Your answer should be a single number: the count of lines in the material below that hold "calculated".

Record excerpts:
====

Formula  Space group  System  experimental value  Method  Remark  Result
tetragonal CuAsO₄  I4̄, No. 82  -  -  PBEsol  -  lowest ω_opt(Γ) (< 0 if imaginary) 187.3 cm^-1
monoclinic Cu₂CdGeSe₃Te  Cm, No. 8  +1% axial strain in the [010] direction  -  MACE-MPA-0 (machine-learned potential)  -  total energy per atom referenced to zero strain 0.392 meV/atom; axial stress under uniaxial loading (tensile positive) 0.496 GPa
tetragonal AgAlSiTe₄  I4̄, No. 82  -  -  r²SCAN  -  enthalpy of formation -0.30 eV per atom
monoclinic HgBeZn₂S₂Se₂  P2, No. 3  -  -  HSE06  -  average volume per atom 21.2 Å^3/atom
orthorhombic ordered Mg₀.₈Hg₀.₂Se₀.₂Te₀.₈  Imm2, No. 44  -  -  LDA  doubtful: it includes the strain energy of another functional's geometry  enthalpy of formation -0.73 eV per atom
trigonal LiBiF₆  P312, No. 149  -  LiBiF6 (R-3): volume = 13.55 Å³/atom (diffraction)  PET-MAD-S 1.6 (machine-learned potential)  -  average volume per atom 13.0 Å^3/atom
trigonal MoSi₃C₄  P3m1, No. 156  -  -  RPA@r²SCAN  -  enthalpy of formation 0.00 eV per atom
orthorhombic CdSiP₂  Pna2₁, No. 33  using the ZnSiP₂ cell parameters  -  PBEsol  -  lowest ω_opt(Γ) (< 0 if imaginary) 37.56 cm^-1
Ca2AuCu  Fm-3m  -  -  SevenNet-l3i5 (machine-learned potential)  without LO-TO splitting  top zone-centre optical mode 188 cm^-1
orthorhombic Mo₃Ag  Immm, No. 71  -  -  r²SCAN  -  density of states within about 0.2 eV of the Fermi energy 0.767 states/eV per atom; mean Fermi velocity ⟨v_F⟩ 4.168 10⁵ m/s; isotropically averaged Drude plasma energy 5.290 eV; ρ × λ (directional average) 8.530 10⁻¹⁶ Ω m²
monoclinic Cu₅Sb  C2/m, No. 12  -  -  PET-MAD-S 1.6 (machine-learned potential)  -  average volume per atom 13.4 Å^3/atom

====

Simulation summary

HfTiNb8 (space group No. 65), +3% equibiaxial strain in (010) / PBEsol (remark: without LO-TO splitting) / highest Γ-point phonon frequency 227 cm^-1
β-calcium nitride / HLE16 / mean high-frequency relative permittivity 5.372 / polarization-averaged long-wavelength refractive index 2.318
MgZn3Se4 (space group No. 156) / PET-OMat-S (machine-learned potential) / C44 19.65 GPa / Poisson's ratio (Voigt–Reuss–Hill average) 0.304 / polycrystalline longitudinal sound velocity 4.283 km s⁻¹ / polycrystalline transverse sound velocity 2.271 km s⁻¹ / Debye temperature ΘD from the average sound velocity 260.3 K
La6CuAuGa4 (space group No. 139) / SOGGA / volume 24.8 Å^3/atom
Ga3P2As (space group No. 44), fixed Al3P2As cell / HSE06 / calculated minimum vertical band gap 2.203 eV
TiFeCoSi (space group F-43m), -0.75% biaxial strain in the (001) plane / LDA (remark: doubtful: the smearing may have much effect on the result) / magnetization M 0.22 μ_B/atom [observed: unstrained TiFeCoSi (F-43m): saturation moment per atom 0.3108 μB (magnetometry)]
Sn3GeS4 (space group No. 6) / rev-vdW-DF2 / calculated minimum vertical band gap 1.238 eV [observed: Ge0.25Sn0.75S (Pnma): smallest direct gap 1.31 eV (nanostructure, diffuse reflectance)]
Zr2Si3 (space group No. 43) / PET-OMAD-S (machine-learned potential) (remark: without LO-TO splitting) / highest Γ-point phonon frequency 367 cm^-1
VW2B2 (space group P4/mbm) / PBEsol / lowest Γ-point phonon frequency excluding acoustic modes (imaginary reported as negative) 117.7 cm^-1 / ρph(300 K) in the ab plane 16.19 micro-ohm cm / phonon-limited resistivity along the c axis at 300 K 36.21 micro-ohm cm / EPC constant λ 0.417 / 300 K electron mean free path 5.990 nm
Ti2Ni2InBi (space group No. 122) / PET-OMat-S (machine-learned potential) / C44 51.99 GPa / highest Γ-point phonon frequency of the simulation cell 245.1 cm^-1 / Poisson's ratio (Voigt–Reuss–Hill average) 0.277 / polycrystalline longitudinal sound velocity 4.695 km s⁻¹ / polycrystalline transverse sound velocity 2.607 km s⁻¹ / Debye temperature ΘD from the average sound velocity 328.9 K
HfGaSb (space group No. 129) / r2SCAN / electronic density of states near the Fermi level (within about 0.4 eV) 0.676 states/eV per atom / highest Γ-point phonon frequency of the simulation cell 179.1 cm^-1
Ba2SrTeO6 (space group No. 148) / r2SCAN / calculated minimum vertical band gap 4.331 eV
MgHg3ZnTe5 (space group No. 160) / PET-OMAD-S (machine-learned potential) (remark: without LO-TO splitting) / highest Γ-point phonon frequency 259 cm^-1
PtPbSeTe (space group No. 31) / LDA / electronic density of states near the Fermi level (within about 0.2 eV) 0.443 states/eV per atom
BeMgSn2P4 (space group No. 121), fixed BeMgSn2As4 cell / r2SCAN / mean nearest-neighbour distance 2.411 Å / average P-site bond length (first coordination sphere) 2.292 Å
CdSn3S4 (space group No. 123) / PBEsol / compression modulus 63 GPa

====

Solution to this problem: 3